Absolutely true. There’s a related issue, which is that sometimes there are deep errors in papers that can’t be fixed. And if people really want to imagine that something is true and that they’ve proved something, it can be very hard to admit mistakes.

“Disappointment hurts every time,” Calegari said, “but it’s not always a bad thing.”

Kristen Norman for Quanta Magazine

That dovetails unfortunately with how people tend to work on the conventional-wisdom version of conjectures. Because if everyone has agreed that some conjecture is probably true, and you come up with a proof of it, of course people will be critical to some extent, but they’re going to be less careful about it if it agrees with their expectations. It can be a long time before errors are found.

One of Hilbert’s problems, about families of curves defined by differential equations, was considered solved. Henri Dulac, who gave a proof of it in 1923, went to his death believing he had solved it. And then Yulij Ilyashenko found a counterexample 60 years later. These days, work in this area is much more active and lively as a result.

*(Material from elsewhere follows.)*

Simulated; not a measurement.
{"formula": "La4AsP2O", "space_group": "Cmcm", "property": "optical response and colour of a metal", "method": {"name": "r²SCAN+rVV10", "program": "dft", "known_error": "In our tests on 21 metals, its reflectance near 633 nm missed the measured one by 4 percentage points in the median, but by 19 to 28 in copper, TiN and AuAl₂, and in an earlier test by 38 in VN."}, "notes": ["The spectrum is that of independent particles, without local fields or spin–orbit coupling. The free electrons' damping isn't calculated, but taken as 0.1 eV. The transitions between bands are smeared by 0.1 eV, and their lifetimes, which would smooth peaks and dips, are left out.", "A reflectance is a flat surface's at normal incidence, and the colour is that of its mirror reflection in daylight. They and ε are means over polarisations. The film is free-standing and has that mean ε, and the sunlight is AM1.5G. The sphere is far smaller than the wavelength, and a value for a range is a mean over photon energy.", "r²SCAN+rVV10 misplaces the f levels of La, so the transitions from or to them are unreliable.", "The lowest plasmon is taken as the first energy at which ε₁ rises through zero with an ε₂ under 2, or under 5 if that zero is sharp. The strongest peak of energy loss can lie far higher. Over 8 eV ε₁ often grazes zero, so the plasmon can be many eV wide, and another zero could have counted. Its energy hasn't been tested against measurement."], "values": {"unscreened_plasma_energy_of_free_electrons_eV": 2.11, "least_unscreened_plasma_energy_over_polarisations_eV": 0.91, "polarisation_of_plasmon_and_onset": "along a", "lowest_plasmon_eV": 12.52, "interband_onset_eV": null, "reflectance_percent": {"450 nm": 31, "550 nm": 32, "633 nm": 30, "650 nm": 30}, "permittivity_at_633_nm": {"ε1": 9.5, "ε2": 5.5}, "interband_ε2": {"0.5 eV": 13, "0.75 eV": 6.9, "1 eV": 2.5, "1.25 eV": 2.9, "1.5 eV": 2.8, "2 eV": 5.6, "3 eV": 7.5, "5 eV": 6.4}, "colour_CIELAB": {"L*": 63, "a*": -2, "b*": 1, "C*": 2}, "sunlight_absorbed_by_an_opaque_piece_percent": 69, "daylight_through_a_10_nm_film_percent": 48, "width_of_hyperbolic_range_eV": 0.03, "absorption_of_a_small_sphere_in_water_um2_per_um3": {"400 to 700 nm": 9.1, "700 to 1350 nm": 5.6}, "mean_interband_ε2_from_800_to_2500_nm": 5.0}, "structure": {"cell": {"a": 4.206, "b": 13.729, "c": 14.683}, "sites": [["La", "4a", 0, 0, 0], ["La", "4c", 0, 0.4329, 0.25], ["La", "8f", 0, 0.2693, 0.6259], ["As", "4c", 0, 0.1079, 0.25], ["P", "8f", 0, 0.3642, 0.0577], ["O", "4c", 0, 0.8403, 0.25]], "relaxed_in": "r²SCAN+rVV10", "starting_structure": "a calculated one from the Alexandria database"}, "ground_state": {"method": "r²SCAN+rVV10", "program": "dft", "energy_above_hull_meV_per_atom": 50, "magnetic_order": "none"}, "notes_on_the_results": {"notes": ["The free electrons' plasma energy is 2.11 eV (2.8 along a, 2.1 along b and 0.9 along c). The plasmon is given for light polarised along a, where the crystal conducts best. That polarisation's ε₁ first rises through zero at 1.02 eV, but with an ε₂ of 3.4 that is too damped to count as a plasmon. With such a loss a zero counts only if its width is under a fifth of its energy, and this one's width is 0.30 eV, which depends on the assumed damping. The lowest zero that is sharp, or has little loss, is the plasmon at 12.52 eV.", "Up to 8 eV, the mean ε₂ of the transitions between bands has local peaks of 10 at 3.5 eV and 7.1 at 6.8 eV. For light polarised along a, the ε₂ of the transitions between bands is already over 1 at 0.3 eV, the lowest energy that is looked at, so no onset is given. A clear window, in which it stays under 1 just above the plasmon, is looked for only where the plasmon lies under 5 eV.", "At 633 nm, depending on the polarisation, it reflects 27% along a, 29% along b and 34% along c, a contrast of 7 points.", "Between 0.5 and 5 eV, a small sphere of it in water absorbs with its most prominent peak at 0.92 eV, where its cross-section for each volume is 15 μm² per μm³ and ε is −2.3 + 4.0i for the polarisation that absorbs most. By 5 eV that cross-section has risen further, to 56. The sphere's plasmon needs ε₁ near −3.5 and a small ε₂.", "From 0.3 eV, the lowest energy that is looked at, to 1.02 eV, ε₁ is negative for one polarisation and positive for another, and that is the widest of several such stretches. But to count as hyperbolic it has to be larger in size than ε₂ in both, and no such range is 0.05 eV wide. Within that stretch it comes nearest at 0.57 eV, where ε is −13 + 12i along a, −12 + 24i along b and 7.7 + 7.5i along c."]}, "run_times": {"this_property": ["r²SCAN+rVV10 single point with independent-particle optics (16 atoms, 180 k-points, 289 bands, k·p interpolation between the k-points): 90 s on 16 vCPUs (AMD EPYC)."]}}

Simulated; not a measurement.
{"formula": "TlGd(CO3)2", "space_group": "C2/c", "property": "magnetic ordering temperature, exchange couplings and magnons", "method": {"name": "r²SCAN fit to collinear orders' energies, with a classical Monte Carlo", "program": "The DFT code and UppASD 6.0.2", "known_error": "Our tests had too few crystals with such spins to give its error."}, "notes": ["These values belong to the calculated collinear order, which may well not be the real one, and another order would have others.", "The couplings are from the energies of collinear orders, with the relaxed crystal held. 14 runs were made, in cells of up to 40 atoms. The k-meshes have 18 to 45 points.", "The model leaves out anisotropy, which can hold a collinear order against a small gain.", "The Curie–Weiss temperature is much rougher than an ordering temperature, and can have the wrong sign where couplings compete.", "A coupling's neighbours are the number of such pairs that an atom of its first site has, on average.", "With the same couplings, quantum spins S would have mean-field and Curie–Weiss temperatures (S + 1)/S times as large as these classical ones.", "The model leaves out the spins' dipolar energy, which matters where they order at a few kelvin.", "The values leave out spin–orbit coupling.", "The remaining notes are on the crystal's structure and ground state.", "The gap in r²SCAN is typically 20 to 30% too narrow, by our tests.", "With spin–orbit coupling a gap in r²SCAN is usually too narrow, so it needn't be nearer the real one than the gap without.", "r²SCAN can choose the wrong magnetic order, or give one to a crystal that really has none."], "caution": "Some of these results are doubtful; see the notes after them.", "structure": {"cell": {"a": 8.849, "b": 9.452, "c": 7.11, "beta": 111.29}, "sites": [["Tl", "4e", 0, 0.1092, 0.25], ["Gd", "4e", 0, 0.5992, 0.25], ["C", "8f", 0.2273, 0.3779, 0.2519], ["O", "8f", 0.0854, 0.3812, 0.1062], ["O", "8f", 0.1719, 0.22, 0.7342], ["O", "8f", 0.2433, 0.0211, 0.6186]], "relaxed_in": "r²SCAN", "starting_structure": "a guess, made by putting other elements into another crystal's structure, and relaxing or resizing it with learned potentials"}, "values": {"neel_temperature_K": null, "mean_field_temperature_K": null, "curie_weiss_temperature_K": -0.53, "model_keeps_the_order": false, "magnon_bandwidth_meV": null, "mean_spins_with_what_they_induce_μB": {"Gd": 7.0}, "chief_couplings": [{"pair": "Gd–Gd", "distance_Å": 4.02, "neighbours": 2, "spins": "opposed", "J_meV": -0.03}, {"pair": "Gd–Gd", "distance_Å": 5.38, "neighbours": 2, "spins": "opposed", "J_meV": -0.02}, {"pair": "Gd–Gd", "distance_Å": 6.47, "neighbours": 4, "spins": "parallel", "J_meV": -0.01}, {"pair": "Gd–Gd", "distance_Å": 7.11, "neighbours": 2, "spins": "parallel", "J_meV": 0.0}]}, "ground_state": {"method": "r²SCAN", "program": "dft", "energy_above_hull_meV_per_atom": 0, "magnetic_order": "antiferromagnetic", "kind_of_order_is_decided_in_this_method": false}, "notes_on_the_results": {"notes": ["They are fitted to E = −Σ J e·e over pairs of unit vectors, so a positive J favours parallel spins. There are 5 couplings, out to 7.2 Å, which take in those of longer bonds. Of the couplings, 1 is too small to tell from none, and taken as none. The fit misses the energies by 0.00 meV per spin, where those energies span 0.11 meV per spin.", "All of one atom's couplings add up to: Gd +0.07 meV. In such a sum each counts as positive where it favours this order. In the model, parallel spins lie 0.10 meV per spin above this order, with the structure held.", "Cooled in UppASD, the model ends in a spiral or canted state, under 0.01 meV per spin below this order. That gain is 3.6% of the cooled state's energy. In that state the Gd–Gd pairs at 5.38 Å that are opposed in this order have a mean cosine of −0.77, and the Gd–Gd pairs at 6.47 Å that are parallel in this order have a mean cosine of +0.31.", "In a classical Monte Carlo (UppASD) the cooled state orders at 0.09 K, against 0.29 K in mean field. Since that state isn't the collinear order that was calculated, neither of its temperatures is given as a value.", "The remaining notes are on the crystal's structure and ground state.", "The magnetic order is undecided, since the lowest states are too close to rank with confidence."]}, "run_times": {"this_property": ["r²SCAN single point, 2 runs (20 atoms, 45 k-points, spin-polarised): 36 to 42 s each on 4 vCPUs (Intel Xeon).", "r²SCAN single point, 12 runs (40 atoms, spin-polarised): from 12 s (20 k-points) to 23 s (18 k-points) on 16 vCPUs, summing to 3.4 min.", "UppASD, classical Heisenberg Monte Carlo temperature scan with the model's ground state (2 spins and 10 couplings per cell, supercells of some thousands of spins): 11 s on 16 vCPUs (AMD EPYC).", "Together these used 62 vCPU-minutes."]}}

This sort of stuff can happen in mathematics. There can even be very famous problems where people claim a proof that everyone accepts, and a long time goes past before one discovers that it’s just not true. And the same kind of psychological pressures that make it difficult for people to deal with failure are at work in making it hard for people to carefully and critically evaluate arguments that they have a huge personal investment in being correct.

You spoke about how collaborative efforts have made failure more visible. Are there other ways to achieve that?

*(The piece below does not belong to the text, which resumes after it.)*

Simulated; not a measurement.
{"formula": "CaGa2O4", "space_group": "Pna2_1", "property": "relaxed structure and ground state", "method": {"name": "r²SCANh", "program": "dft", "in_general": "The crystal is relaxed with density functional theory in a plane-wave PAW code, using r²SCANh, a hybrid of r²SCAN with a tenth of exact exchange, with spin. DFT starts from a learned potential's guess (PET-MAD or PET-OMat) where that lies near the starting structure, and from the starting structure too where the guess goes far. A few collinear magnetic orders are tried wherever a moment survives, and the relaxation keeps the starting symmetry unless such an order lowers it. All this is at 0 K, for perfectly ordered crystals, without zero-point energy, spin–orbit coupling, a Hubbard U or long-range dispersion forces. Here r²SCAN relaxes each crystal first and searches its magnetic orders. r²SCANh then relaxes it again on a coarser k-mesh, and its energy is corrected to the usual mesh by the change that r²SCAN shows between the two. That leaves an error of about 2 meV per atom in an insulator, and up to 20 in a metal. Where both functionals give a crystal no moments and a gap of over 0.15 eV, and r²SCAN shows that the coarser mesh displaces its structure, that is corrected in the same way."}, "structure": {"cell": {"a": 10.307, "b": 7.717, "c": 9.118}, "sites": [["Ca", "4a", 0.1142, 0.0031, 0], ["Ca", "4a", 0.1797, 0.4936, 0.048], ["Ga", "4a", 0.0939, 0.6852, 0.6715], ["Ga", "4a", 0.1164, 0.284, 0.6726], ["Ga", "4a", 0.1291, 0.6918, 0.3446], ["Ga", "4a", 0.1518, 0.24, 0.3455], ["O", "4a", 0.0315, 0.4766, 0.6084], ["O", "4a", 0.042, 0.2402, 0.8521], ["O", "4a", 0.0471, 0.1736, 0.1943], ["O", "4a", 0.092, 0.1348, 0.5154], ["O", "4a", 0.1801, 0.6578, 0.8436], ["O", "4a", 0.1967, 0.4706, 0.3197], ["O", "4a", 0.2053, 0.7459, 0.5221], ["O", "4a", 0.204, 0.7941, 0.1791]], "relaxed_in": "r²SCANh", "starting_structure": "a measured one from the Crystallography Open Database", "before_relaxation": {"space_group": "Pna2_1", "cell": {"a": 10.189, "b": 7.725, "c": 9.032}, "sites": [["Ca", "4a", 0.114, 0.0009, 0], ["Ca", "4a", 0.1777, 0.4919, 0.0477], ["Ga", "4a", 0.094, 0.6867, 0.671], ["Ga", "4a", 0.1174, 0.2848, 0.6718], ["Ga", "4a", 0.1286, 0.6914, 0.3439], ["Ga", "4a", 0.1521, 0.2415, 0.3446], ["O", "4a", 0.031, 0.482, 0.6108], ["O", "4a", 0.045, 0.238, 0.8538], ["O", "4a", 0.048, 0.169, 0.1938], ["O", "4a", 0.094, 0.131, 0.5188], ["O", "4a", 0.179, 0.668, 0.8458], ["O", "4a", 0.196, 0.473, 0.3218], ["O", "4a", 0.202, 0.76, 0.5228], ["O", "4a", 0.203, 0.791, 0.1788]]}}, "values": {"volume_Å3_per_atom": 12.95, "density_g_per_cm3": 4.46, "formation_energy_eV_per_atom": -2.477, "band_gap_eV": 4.69, "least_direct_gap_eV": 4.69, "magnetic_order": "none"}, "measured": ["Measured at an unlisted temperature: a = 10.189 Å, b = 7.725 Å and c = 9.032 Å (Zeitschrift für anorganische und allgemeine Chemie, 1973; COD 2002270). The relaxed volume is 2.0% larger. In the measured cell, the relaxed fractional coordinates put every atom within 0.12 Å of its measured place."], "notes_on_the_results": {"notes": ["Relaxed CaGa₂O₄: space group Pna2_1, 56 atoms in the primitive cell, 12.95 Å³ per atom, 4.46 g/cm³", "Neighbours: Ca1 has 7 O (6 at 2.31 to 2.65 and 1 at 3.10 Å) [1 more O at 3.52 Å]. Ca2 has 7 O (6 at 2.25 to 2.62 and 1 at 3.00 Å) [1 more O at 3.12 Å]. Ga1, Ga2 and Ga4 have 4 O at 1.82 to 1.86 Å [GaO₄, with angles of 95 to 128°]. Ga3 has 4 O at 1.84 to 1.87 Å [GaO₄ tetrahedron, angles 98 to 129°]. O1 and O3 have 2 Ga at 1.82 to 1.83 Å (113 to 117° apart) and 1 Ca at 2.26 to 2.31 Å. O2 and O5 have 2 Ga at 1.82 to 1.85 Å (108 to 115° apart) and 2 Ca (1 at 2.25 to 2.39 and 1 at 3.00 to 3.10 Å). O4 and O8 have 2 Ga at 1.85 to 1.87 Å (109 to 115° apart) and 2 Ca at 2.38 to 2.62 Å. O6 has 2 Ga at 1.85 and 1.86 Å (141° apart) and 2 Ca at 2.49 and 2.56 Å. O7 has 2 Ga at 1.84 and 1.85 Å (109° apart) and 2 Ca at 2.26 and 2.65 Å. The shortest Ga–Ga distance is 2.98 Å, Ca–Ga 3.15 Å and Ca–Ca 3.87 Å.", "Formation energy: −2.477 eV per atom, from fcc Ca (space group Fm-3m), α-Ga (space group Cmce) and O₂ molecules.", "Magnetism: no moments.", "r²SCAN had relaxed the crystal to 13.02 Å³ per atom.", "Band gap (r²SCANh): 4.69 eV, direct, at Γ. On this structure r²SCAN's gap is 3.82 eV, and direct."]}, "run_times": {"this_calculation": ["The learned potential PET-MAD, first guess at the structure, which DFT may not use (56 atoms): 25 s on 4 vCPUs (AMD EPYC).", "r²SCAN single point, 4 runs (56 atoms): from 21 s (4 k-points) to 93 s (72 k-points) on 4 vCPUs, summing to 4.7 min.", "r²SCAN relaxation (56 atoms, 3×3×3 k-mesh, 5 steps): 4 s on one H100 GPU.", "r²SCANh relaxation (56 atoms, 4 k-points, 4 steps): 63 s on 16 vCPUs (AMD EPYC).", "r²SCAN single point with band energies (56 atoms, 3×3×3 k-mesh, bands at 47 k-points): 65 s on 16 vCPUs (Intel Xeon).", "r²SCAN single point with band energies (56 atoms, 3×3×3 k-mesh, bands at 8 k-points): 72 s on 4 vCPUs (AMD EPYC 9R45).", "r²SCANh single point (56 atoms, 8 k-points): 33 s on 32 vCPUs (AMD EPYC).", "Together these used 77 vCPU-minutes and 4 s of an H100."]}}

One other way is through teaching. There’s a tendency sometimes when you’re teaching to just present the material as: Here is the path, let’s go steadily along it. But I feel like it’s useful to introduce other directions, subtle aspects of the topic one might find confusing. Sometimes you need to interrupt the flow, in the sense that at first everything looks like it’s coming out naturally, and you want to say, let’s stop, this is not actually as easy as it maybe appears to be, what about this, what about that?

How does this relate to your interest in reading and writing?

It’s always hard to know what’s going on inside other people’s heads. It’s not easy to communicate the special intimate experience of one’s internal world.

And this is important in mathematics, because the way in which we think about mathematical objects is very different from what appears on the pages of a paper, or on the blackboard or something like that. Even if you have what you think of as a very clear and straightforward idea, you still have to communicate it to someone who has a very different way of thinking about things.

One of the great, tremendously useful and valuable functions of good writing is that it gives you a way of seeing what it’s like to be other people. You can see inside people’s heads. This is one of the great gifts of literature: You get to see that everyone else is weird, too, not just you.